Longer-term challenges
As policymakers struggle to meet the urgent near-term challenges, they should not
lose sight of a key longer-term one – regaining policy safety margins. As discussed
in detail in last year’s AER, over time the room for policy manoeuvre has narrowed
substantially. Government debt levels are at historical peaks, interest rates, both
nominal and real, have been falling to historical troughs and central bank balance
sheets have risen to levels previously seen only in wartime. The recent tightening of
monetary policy has,


 so far, only marginally changed this picture, at least in AEs.
Economies operating without safety margins are exposed and vulnerable.
The current challenging environment does have one silver lining: it provides an
obvious opportunity for monetary policy to finally normalise.

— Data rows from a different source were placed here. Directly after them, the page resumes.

H -3.862 10.115 6.135
O -0.314 2.757 6.399
O 6.005 6.461 6.4
O 0.357 10.167 6.4
O 7.946 3.331 6.665
O 2.297 7.037 6.664
O -3.355 10.739 6.665
O 10.665 0.424 7.316
O 5.014 4.129 7.315
O -0.636 7.834 7.316
O 4.149 0.677 7.63
O 8.146 0.699 7.563
Zr 9.684 2.355 7.648
O -1.501 4.382 7.631
O 2.496 4.404 7.561
Zr 4.033 6.059 7.648
O -3.155 8.109 7.562
O 4.819 8.087 7.63
Zr -1.617 9.764 7.647
Zr 3.741 2.632 8.046
Zr -1.91 6.337 8.046
Zr 4.411 10.042 8.046
Zr 6.226 0.108 8.101
Zr 0.575 3.813 8.1
Zr 6.894 7.518 8.101
O 1.751 2.014 8.175
O 8.07 5.719 8.178
O 2.42 9.424 8.178
Zr 0.501 0.4 8.405
Zr 6.821 4.106 8.405
Zr 1.17 7.811 8.405
O 5.89 2.14 8.743
O 0.24 5.845 8.743
O 6.559 9.55 8.743
O -0.659 2.231 9.026
O 5.661 5.936 9.027
O 0.01 9.641 9.027
O 8.57 3.07 9.241
O 2.919 6.775 9.241
O -2.731 10.48 9.241
O 3.804 3.036 9.982
O -1.843 6.715 9.989
O 4.464 10.436 9.977
O 6.67 0.192 10.314
O 1.029 3.91 10.325
O 7.351 7.595 10.314
O 0.24 0.312 10.539
O 6.567 4.02 10.542
O 0.909 7.723 10.537
Zr 5.553 2.049 10.882
Zr -0.108 5.751 10.893
Zr 6.209 9.449 10.859
O 4.913 7.867 11.017
O 4.247 0.472 11.054
O -1.402 4.157 11.066
Zr 6.063 6.04 11.13
Zr 0.389 9.752 11.147
Zr -0.256 2.338 11.155
Zr 2.971 7.259 11.244
Zr -2.683 10.962 11.238
Zr 8.62 3.517 11.264
O 9.767 1.716 11.435
O 4.102 5.465 11.427
O -1.553 9.153 11.416
Zr 8.426 0.162 11.584
Zr 2.802 3.877 11.586
Zr -2.835 7.557 11.591
O 1.823 1.875 11.823
O 8.136 5.561 11.853
O 2.421 9.283 11.854
O 7.305 1.982 12.103
O 1.678 5.713 12.111
O -3.98 9.391 12.064
O 5.122 10.229 12.432
O 4.539 2.966 12.451
O -1.109 6.617 12.484
O -0.135 2.829 13.191
O 6.15 6.495 13.163
O 0.418 10.166 13.227
O 8.92 3.631 13.437
O -2.323 11.096 13.446
O 3.335 7.469 13.48
O 8.101 0.017 13.693
O 2.467 3.75 13.72
O -3.191 7.5 13.69
O 0.167 0.185 13.834
Zr 1.541 1.75 13.952
Zr 7.892 5.433 13.959
Zr 2.124 9.184 13.962
O 0.882 7.584 14.163
Zr -3.654 9.503 14.235
O 6.547 3.896 14.305
Zr 2.026 5.776 14.327
Zr 5.241 10.822 14.393
O 5.671 1.462 14.464
Zr 7.65 2.041 14.47
Zr 4.562 3.34 14.469
Zr -1.112 7.084 14.55
O 6.404 8.926 14.633
Zr -1.328 3.631 14.651
O 0.165 5.082 14.671
Zr 5.054 7.273 14.662
O 9.769 1.665 14.766
Zr -0.685 11.01 14.775
O 4.091 5.404 14.852
O -2.332 5.466 15.003
O -1.626 9.097 14.973
O 3.256 1.76 15.173
O 3.91 9.163 15.294
O 7.002 6.411 15.655
O 1.214 9.814 15.809
O 0.563 1.872 15.871
O -3.555 10.623 16.133
O 7.493 0.79 16.269
O 8.203 3.274 16.338
H 3.93 9.185 16.26
O 1.95 6.342 16.428
H 2.756 2.336 16.527
O 5.953 11.08 16.489
P 0.39 0.536 16.642
O -0.537 6.932 16.641
O -1.347 3.539 16.797
O 4.993 3.545 16.751
P 1.446 10.985 16.809
O 4.978 0.393 16.939
O 5.141 7.295 16.901
P 6.516 6.67 17.084
H 9.871 1.001 17.309
H 6.072 4.58 17.332
P 0.693 6.34 17.31
O 2.664 2.85 17.406
P 9.279 3.09 17.395
H -0.213 4.326 17.426
H 7.79 8.617 17.459
P 4.071 3.247 17.925
O 0.459 4.904 17.892
O 6.517 5.32 17.858
H 3.061 8.722 17.934
O 9.457 1.633 17.957
C 7.613 7.699 18.027
H 8.576 7.181 18.099
H 4.094 10.152 18.05
H 4.814 1.313 18.154
H 2.772 0.484 18.445
C 0.644 0.816 18.409
H 3.548 5.463 18.447
H 1.021 8.297 18.548
C 3.24 9.638 18.507
C 2.008 10.539 18.451
H 0.691 1.898 18.56
H 8.7 5.005 18.65
O 4.663 2.089 18.8
C 1.004 7.246 18.822
H -3.14 10.176 18.799
H 7.211 0.395 18.908
H 11.713 0.454 18.915
C 8.977 3.985 18.912
C 1.887 0.14 18.98
C 3.899 4.614 19.044
H 1.172 10.111 19.01
H 7.045 3.04 19.176
H 2.005 6.981 19.173
H 9.94 4.025 19.436
H 4.92 4.851 19.351
C 7.004 7.985 19.414
H 6.521 8.968 19.393
H -1.021 7.312 19.565
H 6.204 7.267 19.634
C 7.912 3.319 19.785
C -0.031 7.006 19.923
H 4.36 8.463 19.902
C 3.603 9.25 19.937
H 1.985 4.372 20.024
H -0.096 5.933 20.13
H 8.322 2.384 20.18
C 3.047 4.375 20.29
H 4.969 10.898 20.317
H -3.175 8.663 20.386
H 2.725 8.812 20.419
C 2.057 0.403 20.471
H 6.955 5.086 20.541
H 8.499 6.945 20.546
H 4.214 0.367 20.569
C 8.008 7.925 20.554
H 2.015 1.483 20.655
H 3.276 3.393 20.718
H -1.518 9.898 20.752
C 4.108 10.409 20.782
H 8.322 0.06 20.924
C 7.445 4.191 20.942
H 3.14 6.436 20.9
H 0.363 8.826 21.016
C -1.616 10.955 21.009
H -3.774 11.081 21.014
C 0.306 7.75 21.213
H 5.619 3.084 21.316
C 3.342 5.45 21.332
H -0.113 2.678 21.397
H 8.316 4.545 21.505
H 1.303 7.452 21.548
H 4.415 5.437 21.554
H 4.408 10.063 21.772
C 6.497 3.438 21.865
H -0.973 4.224 21.902
C 7.342 8.161 21.902
H 6.838 9.131 21.922
H -1.696 7.816 22.043
C -0.772 3.177 22.098
H 6.586 7.395 22.101
H -1.546 11.044 22.094
H 6.99 2.561 22.291
C -0.696 7.487 22.328
H 1.478 5.212 22.409
H 11.275 0.544 22.471
C 2.55 5.268 22.615
H -0.751 6.419 22.558
H 6.152 4.06 22.695
H 8.061 8.143 22.723
C 10.212 2.406 22.79
C 10.626 1.084 23.148
H 2.836 4.34 23.115
H -0.42 8.005 23.248
H 2.712 6.089 23.315
H 9.259 4.154 23.658
H 9.971 0.48 23.764
O 2.529 1.69 23.841
C 9.495 3.108 23.81
C 1.469 2.087 24.014
Ru -0.317 2.722 24.258
H 8.811 2.555 24.442
C 0.136 4.488 24.851
O 0.382 5.547 25.203
C -0.57 1.99 26.004
O 11.213 1.526 27.032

That said, it has also
highlighted a conundrum. Since regaining policy headroom is a joint task, the two
policies tend to work at cross purposes along the normalisation path. Now, monetary
policy tightening is materially raising the government’s financing costs at a time
when further demands on spending, both short- and longer-term, are growing.
Moreover, where central banks have engaged in large-scale asset purchases,
higher interest rates will also reduce central bank remittances to the government
(see last year’s AER). These central banks have de facto replaced long-term debt
with debt indexed to the overnight interest rate – the rate on bank reserves. As a
result, in the largest advanced economies, as much as 30–50% of marketable
government debt is effectively overnight. In the process, losses could heighten
political economy risks for central banks. 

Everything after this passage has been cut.